◆ PROVIDED TEXT:
On Monday, Professor Low told us that we needed to act on a contingency plan in case I could not get all of the convolutional operations done before the demo on Monday, April 20. He was absolutely right, and I’ve rescoped the hardware portion to include only the layers needed for Linear Layers, which we already had implemented. I’m disappointed that I wasn’t able to implement my specifications for the convolutional layers (which includes Max Pooling and Flatten operations), but I seriously underestimated the amount of time it would take and it does not achieve the core goal of the project, which is to implement a fast hardware architecture for training neural networks.
Accomplishments
The hardware architecture is complete up to the Data Pipeline Router, which interfaces with the SPI bus that Jared is working on. At this point, we have a top-level module that drives signals to the Model Manager, which exposes memory handles to the FPU, which drives signals to the memory port managers in the MMU, which multiplexes a single-cycle on-chip memory and simulated off-chip SDRAM (which stalls be a number of cycles before servicing a request). We’re currently working on implementing these signals into the Data Pipeline Router, which will read packets and drive the proper signals without needing a testbench.
Schedule & Accomplishments for Next Week
Now that we’re not implementing convolutional layers, we need a benchmark suite of models to train on. We will be making this throughout the next week so we can get some numbers for how fast our hardware implementation can train them.

◆ REQUIRED ACTIONS:
a: From the hardware project update, list every type of neural network layer or operation it mentions by name.
b: Using the hardware project update, answer these questions.
(i) On what day and date is the demo?
(ii) Who is working on the SPI bus?
(iii) What will be made throughout the next week?

◆ DATASET EXTRACT:
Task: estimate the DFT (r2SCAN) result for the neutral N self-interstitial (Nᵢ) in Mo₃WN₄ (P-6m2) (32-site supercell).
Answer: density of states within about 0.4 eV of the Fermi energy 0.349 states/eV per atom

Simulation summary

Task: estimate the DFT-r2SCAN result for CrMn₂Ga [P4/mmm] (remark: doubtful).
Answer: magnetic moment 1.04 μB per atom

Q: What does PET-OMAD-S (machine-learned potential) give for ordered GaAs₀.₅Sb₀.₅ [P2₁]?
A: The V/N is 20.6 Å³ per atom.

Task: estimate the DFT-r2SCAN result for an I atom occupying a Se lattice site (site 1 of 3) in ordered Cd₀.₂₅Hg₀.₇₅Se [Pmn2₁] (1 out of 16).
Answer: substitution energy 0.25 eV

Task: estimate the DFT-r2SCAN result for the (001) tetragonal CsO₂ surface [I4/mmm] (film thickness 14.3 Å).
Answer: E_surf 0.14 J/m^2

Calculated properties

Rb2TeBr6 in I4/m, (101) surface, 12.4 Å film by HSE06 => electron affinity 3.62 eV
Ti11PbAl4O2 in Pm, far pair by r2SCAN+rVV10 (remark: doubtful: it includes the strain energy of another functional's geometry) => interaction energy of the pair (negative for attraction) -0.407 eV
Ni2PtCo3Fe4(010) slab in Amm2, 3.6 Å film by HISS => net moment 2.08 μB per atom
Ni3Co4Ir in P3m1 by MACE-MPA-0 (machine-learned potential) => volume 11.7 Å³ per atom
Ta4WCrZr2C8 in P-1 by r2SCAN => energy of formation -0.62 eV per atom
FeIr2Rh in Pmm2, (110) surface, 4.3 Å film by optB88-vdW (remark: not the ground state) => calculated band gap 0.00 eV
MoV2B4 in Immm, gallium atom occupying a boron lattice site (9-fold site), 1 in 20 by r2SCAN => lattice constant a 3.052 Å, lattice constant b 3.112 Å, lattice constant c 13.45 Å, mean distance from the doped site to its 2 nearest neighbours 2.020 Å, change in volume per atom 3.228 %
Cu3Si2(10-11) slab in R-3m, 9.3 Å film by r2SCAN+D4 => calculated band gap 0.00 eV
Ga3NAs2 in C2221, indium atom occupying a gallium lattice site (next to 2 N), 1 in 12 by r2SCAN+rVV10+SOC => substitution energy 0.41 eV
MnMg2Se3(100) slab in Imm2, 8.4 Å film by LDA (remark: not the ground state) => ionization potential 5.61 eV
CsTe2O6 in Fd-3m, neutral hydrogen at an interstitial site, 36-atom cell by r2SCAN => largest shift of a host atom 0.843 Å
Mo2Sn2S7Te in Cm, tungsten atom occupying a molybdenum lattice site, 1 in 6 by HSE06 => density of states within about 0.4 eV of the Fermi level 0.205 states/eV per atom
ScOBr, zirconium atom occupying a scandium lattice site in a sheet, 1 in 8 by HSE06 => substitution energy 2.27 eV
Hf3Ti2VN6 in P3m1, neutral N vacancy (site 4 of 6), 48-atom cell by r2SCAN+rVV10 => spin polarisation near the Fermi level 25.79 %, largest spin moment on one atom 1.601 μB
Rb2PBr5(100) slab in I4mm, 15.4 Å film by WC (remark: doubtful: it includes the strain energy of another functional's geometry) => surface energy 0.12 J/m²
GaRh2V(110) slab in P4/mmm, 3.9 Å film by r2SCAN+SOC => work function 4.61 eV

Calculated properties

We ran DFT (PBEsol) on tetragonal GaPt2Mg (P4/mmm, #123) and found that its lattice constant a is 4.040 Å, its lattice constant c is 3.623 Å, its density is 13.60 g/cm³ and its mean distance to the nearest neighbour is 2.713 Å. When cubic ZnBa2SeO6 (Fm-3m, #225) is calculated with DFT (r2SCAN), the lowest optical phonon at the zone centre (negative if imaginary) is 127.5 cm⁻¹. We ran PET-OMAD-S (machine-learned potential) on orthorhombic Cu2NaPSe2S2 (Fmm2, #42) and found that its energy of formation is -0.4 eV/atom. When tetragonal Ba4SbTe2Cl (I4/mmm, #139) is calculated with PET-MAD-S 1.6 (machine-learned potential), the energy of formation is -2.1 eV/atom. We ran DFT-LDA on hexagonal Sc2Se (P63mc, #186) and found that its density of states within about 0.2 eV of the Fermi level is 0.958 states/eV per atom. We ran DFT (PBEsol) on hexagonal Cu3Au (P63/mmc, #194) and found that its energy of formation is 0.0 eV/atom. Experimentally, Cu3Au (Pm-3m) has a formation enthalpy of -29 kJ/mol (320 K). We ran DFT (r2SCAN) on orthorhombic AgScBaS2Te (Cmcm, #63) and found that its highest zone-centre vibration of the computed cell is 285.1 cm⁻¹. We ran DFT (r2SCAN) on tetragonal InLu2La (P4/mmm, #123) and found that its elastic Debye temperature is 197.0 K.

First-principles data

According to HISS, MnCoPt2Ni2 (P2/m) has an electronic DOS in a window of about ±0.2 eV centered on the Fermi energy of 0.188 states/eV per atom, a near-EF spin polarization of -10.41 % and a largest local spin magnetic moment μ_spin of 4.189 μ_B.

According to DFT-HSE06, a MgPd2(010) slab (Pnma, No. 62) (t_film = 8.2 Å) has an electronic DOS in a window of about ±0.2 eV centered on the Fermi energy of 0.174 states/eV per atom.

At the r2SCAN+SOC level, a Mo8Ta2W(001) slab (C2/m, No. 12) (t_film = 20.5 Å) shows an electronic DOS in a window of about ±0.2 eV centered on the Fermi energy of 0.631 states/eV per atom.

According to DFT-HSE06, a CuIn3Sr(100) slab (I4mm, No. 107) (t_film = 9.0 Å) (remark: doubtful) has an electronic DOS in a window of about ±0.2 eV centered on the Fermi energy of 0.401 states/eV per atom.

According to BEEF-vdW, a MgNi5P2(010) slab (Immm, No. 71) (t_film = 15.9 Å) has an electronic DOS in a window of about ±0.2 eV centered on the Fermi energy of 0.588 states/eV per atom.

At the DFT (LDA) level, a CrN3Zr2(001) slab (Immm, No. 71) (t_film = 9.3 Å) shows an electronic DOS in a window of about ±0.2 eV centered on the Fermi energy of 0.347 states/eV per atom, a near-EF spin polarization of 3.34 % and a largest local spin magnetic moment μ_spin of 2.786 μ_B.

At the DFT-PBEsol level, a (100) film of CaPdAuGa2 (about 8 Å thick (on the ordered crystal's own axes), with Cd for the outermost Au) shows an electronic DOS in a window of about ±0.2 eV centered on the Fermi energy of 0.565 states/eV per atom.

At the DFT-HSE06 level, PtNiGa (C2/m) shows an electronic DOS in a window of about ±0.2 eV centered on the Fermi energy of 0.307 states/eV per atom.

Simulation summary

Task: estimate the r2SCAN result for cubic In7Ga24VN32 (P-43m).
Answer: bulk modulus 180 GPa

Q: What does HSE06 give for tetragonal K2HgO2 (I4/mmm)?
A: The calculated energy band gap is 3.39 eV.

---

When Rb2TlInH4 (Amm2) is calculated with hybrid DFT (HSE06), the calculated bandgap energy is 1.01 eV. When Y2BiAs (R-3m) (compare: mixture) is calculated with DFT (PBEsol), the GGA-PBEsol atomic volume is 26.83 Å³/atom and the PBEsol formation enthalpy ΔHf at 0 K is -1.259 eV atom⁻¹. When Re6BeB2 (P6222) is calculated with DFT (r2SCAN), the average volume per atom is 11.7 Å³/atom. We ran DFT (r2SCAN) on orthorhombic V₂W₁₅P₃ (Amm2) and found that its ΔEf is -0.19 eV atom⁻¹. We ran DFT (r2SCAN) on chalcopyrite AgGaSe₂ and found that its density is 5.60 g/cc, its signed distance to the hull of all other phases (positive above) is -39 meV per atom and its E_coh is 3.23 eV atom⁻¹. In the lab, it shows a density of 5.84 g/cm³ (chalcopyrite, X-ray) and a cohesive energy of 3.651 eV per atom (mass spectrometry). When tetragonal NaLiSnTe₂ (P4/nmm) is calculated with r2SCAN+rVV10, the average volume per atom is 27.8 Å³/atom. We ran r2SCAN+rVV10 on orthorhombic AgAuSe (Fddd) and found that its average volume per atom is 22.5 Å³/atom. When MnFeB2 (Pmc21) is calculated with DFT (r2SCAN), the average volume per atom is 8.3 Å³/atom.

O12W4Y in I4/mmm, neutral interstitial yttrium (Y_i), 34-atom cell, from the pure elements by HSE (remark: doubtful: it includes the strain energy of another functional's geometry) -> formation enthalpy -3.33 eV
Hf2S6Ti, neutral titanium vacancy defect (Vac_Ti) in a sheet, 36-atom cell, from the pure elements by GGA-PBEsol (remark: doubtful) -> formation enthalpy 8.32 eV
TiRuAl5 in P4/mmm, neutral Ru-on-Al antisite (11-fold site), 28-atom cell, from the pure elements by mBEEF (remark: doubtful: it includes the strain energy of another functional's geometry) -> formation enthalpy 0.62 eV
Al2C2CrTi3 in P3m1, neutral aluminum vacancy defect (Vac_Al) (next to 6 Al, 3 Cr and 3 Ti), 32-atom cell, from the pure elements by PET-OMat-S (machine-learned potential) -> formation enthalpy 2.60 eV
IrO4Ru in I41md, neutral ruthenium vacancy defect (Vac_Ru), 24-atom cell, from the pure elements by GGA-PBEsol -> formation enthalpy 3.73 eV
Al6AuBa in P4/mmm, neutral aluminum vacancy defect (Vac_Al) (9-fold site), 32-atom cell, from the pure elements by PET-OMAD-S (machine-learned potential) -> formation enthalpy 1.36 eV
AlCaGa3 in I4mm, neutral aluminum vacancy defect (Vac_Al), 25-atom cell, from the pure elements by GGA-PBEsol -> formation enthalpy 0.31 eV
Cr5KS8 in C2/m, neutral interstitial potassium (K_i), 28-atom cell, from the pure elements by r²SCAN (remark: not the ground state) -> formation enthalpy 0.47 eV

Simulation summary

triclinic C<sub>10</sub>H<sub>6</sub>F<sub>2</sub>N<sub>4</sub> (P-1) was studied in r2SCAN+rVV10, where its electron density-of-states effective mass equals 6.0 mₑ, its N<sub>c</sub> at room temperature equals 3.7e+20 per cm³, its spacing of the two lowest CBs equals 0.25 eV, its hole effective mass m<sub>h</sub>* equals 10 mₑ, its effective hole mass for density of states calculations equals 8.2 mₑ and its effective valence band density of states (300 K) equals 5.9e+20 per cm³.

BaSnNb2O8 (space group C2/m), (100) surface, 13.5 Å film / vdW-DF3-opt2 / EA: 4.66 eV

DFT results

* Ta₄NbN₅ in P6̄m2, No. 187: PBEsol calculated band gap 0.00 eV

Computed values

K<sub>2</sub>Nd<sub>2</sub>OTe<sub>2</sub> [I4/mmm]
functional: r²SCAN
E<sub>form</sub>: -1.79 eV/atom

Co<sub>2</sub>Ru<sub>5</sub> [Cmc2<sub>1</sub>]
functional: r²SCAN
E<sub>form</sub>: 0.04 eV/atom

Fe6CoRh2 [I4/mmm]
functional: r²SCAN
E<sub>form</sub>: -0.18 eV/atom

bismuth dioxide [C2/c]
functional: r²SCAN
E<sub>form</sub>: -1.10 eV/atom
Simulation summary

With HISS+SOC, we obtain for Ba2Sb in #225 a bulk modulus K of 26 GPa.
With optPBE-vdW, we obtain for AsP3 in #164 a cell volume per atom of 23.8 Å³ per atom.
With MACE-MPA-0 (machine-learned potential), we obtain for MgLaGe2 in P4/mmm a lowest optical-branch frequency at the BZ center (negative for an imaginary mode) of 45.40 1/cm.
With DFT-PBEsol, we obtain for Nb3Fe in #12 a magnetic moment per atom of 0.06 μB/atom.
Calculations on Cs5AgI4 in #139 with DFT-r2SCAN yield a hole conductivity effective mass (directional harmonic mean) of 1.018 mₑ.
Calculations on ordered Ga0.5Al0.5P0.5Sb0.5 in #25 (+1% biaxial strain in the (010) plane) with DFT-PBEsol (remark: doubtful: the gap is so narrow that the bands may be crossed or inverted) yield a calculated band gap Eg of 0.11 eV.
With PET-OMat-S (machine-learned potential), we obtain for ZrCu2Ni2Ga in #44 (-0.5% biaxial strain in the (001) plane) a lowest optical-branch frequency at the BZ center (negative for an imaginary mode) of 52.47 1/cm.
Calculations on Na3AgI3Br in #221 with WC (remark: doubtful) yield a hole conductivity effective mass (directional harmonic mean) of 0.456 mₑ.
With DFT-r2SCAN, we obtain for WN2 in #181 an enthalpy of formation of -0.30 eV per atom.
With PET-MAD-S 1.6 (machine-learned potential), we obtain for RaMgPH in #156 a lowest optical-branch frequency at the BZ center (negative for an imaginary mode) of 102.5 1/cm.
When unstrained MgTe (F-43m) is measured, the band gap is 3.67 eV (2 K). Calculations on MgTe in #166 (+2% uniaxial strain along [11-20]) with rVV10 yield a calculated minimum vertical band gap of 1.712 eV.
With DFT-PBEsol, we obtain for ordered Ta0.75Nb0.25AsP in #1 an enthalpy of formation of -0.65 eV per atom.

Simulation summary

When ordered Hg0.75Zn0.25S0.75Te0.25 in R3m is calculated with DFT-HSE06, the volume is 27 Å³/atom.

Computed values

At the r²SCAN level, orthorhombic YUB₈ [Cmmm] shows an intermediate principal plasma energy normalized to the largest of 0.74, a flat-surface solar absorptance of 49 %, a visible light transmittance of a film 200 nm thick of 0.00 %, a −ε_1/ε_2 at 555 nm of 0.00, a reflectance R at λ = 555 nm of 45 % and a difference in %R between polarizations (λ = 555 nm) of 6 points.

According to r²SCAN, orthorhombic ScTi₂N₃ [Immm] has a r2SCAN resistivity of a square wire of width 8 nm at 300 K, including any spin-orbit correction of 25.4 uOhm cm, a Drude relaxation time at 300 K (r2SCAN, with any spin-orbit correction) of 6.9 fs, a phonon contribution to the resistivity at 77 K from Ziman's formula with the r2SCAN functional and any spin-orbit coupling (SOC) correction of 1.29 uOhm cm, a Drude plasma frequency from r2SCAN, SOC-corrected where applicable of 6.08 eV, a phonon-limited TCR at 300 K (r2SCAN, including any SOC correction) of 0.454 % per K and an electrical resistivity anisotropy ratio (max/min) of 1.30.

==

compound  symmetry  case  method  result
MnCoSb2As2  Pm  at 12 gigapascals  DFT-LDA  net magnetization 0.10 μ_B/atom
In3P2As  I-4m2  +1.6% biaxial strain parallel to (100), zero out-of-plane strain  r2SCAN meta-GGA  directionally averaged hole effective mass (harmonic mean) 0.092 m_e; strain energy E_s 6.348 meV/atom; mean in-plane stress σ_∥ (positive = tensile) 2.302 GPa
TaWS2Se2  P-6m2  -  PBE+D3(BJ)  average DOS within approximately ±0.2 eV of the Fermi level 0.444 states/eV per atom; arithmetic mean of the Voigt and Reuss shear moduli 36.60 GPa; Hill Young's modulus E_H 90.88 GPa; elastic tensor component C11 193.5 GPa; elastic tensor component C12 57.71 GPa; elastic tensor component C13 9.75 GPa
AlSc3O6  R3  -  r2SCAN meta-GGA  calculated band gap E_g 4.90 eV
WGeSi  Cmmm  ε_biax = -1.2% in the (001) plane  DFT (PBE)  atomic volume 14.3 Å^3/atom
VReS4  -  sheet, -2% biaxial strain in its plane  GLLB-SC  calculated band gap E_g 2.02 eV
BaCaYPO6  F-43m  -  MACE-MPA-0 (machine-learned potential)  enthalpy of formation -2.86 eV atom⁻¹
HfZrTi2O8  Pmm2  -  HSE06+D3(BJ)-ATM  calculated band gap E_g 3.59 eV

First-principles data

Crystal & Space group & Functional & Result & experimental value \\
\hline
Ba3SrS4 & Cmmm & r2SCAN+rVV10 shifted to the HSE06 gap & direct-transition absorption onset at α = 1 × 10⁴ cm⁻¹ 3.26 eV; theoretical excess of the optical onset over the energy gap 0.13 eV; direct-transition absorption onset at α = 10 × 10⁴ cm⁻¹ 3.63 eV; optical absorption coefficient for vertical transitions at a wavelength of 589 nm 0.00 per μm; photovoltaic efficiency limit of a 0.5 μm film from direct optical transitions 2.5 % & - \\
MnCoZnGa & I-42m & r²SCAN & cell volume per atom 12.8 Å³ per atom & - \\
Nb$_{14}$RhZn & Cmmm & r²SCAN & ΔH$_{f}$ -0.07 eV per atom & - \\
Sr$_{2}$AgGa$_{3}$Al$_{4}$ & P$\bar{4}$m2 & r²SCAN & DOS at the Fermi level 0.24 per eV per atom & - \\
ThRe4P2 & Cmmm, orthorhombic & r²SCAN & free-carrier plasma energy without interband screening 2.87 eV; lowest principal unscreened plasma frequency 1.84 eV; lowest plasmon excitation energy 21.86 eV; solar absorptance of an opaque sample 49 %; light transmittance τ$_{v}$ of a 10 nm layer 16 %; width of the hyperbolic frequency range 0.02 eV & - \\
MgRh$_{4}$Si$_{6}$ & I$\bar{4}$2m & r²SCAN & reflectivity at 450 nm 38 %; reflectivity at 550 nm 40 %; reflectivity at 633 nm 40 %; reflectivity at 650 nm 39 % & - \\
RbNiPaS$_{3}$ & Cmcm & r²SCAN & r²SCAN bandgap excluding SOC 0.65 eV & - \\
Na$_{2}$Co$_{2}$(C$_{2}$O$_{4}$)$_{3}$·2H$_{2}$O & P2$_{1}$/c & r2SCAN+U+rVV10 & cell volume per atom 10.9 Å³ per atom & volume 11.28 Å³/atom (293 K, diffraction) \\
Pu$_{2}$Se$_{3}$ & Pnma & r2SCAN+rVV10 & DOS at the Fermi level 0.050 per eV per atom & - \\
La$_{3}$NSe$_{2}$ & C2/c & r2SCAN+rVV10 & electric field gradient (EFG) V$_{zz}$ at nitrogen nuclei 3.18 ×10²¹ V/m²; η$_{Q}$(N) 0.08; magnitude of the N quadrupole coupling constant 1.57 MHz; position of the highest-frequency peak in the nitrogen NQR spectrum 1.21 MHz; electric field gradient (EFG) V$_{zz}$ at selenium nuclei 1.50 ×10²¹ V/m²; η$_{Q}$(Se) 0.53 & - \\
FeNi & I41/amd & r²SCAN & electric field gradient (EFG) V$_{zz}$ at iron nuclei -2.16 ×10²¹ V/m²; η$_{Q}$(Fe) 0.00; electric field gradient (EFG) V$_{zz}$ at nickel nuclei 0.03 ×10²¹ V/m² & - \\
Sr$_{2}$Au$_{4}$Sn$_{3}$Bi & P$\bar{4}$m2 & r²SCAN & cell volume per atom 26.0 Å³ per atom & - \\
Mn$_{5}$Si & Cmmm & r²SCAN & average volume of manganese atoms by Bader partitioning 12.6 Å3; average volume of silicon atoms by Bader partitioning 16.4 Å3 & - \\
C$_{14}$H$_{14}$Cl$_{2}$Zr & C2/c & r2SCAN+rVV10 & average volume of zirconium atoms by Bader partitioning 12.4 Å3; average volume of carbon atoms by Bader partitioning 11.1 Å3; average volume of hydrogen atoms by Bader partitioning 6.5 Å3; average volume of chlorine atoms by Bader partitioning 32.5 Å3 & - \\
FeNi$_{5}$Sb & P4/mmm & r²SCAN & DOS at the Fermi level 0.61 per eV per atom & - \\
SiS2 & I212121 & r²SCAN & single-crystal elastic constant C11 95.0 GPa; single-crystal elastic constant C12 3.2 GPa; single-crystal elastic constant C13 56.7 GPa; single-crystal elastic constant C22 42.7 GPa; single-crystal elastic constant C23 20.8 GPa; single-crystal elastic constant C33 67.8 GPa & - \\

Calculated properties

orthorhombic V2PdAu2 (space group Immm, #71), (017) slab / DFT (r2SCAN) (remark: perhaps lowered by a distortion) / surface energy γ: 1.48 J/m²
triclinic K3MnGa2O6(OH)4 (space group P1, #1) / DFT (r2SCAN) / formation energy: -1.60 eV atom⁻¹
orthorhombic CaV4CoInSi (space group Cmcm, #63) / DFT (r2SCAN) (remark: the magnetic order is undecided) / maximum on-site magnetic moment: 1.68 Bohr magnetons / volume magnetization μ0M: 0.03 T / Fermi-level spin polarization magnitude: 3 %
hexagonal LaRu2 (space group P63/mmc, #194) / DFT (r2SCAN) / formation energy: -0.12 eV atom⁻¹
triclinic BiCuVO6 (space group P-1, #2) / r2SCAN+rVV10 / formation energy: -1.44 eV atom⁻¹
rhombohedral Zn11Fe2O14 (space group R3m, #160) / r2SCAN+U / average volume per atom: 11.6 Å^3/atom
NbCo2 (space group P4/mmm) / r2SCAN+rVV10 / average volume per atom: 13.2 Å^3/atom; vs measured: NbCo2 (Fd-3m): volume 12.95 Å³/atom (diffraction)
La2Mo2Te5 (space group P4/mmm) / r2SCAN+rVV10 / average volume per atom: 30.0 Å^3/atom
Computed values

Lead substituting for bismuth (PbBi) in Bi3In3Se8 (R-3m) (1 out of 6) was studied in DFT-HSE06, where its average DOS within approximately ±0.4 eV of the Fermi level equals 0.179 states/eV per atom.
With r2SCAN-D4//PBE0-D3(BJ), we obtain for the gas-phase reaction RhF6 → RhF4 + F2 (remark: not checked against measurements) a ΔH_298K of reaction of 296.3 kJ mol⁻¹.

◆ PROBLEM SOLUTIONS:
a:
- Convolutional
- Linear
- Max Pooling
- Flatten

b:
(i) Monday, April 20
(ii) Jared
(iii) A benchmark suite of models to train on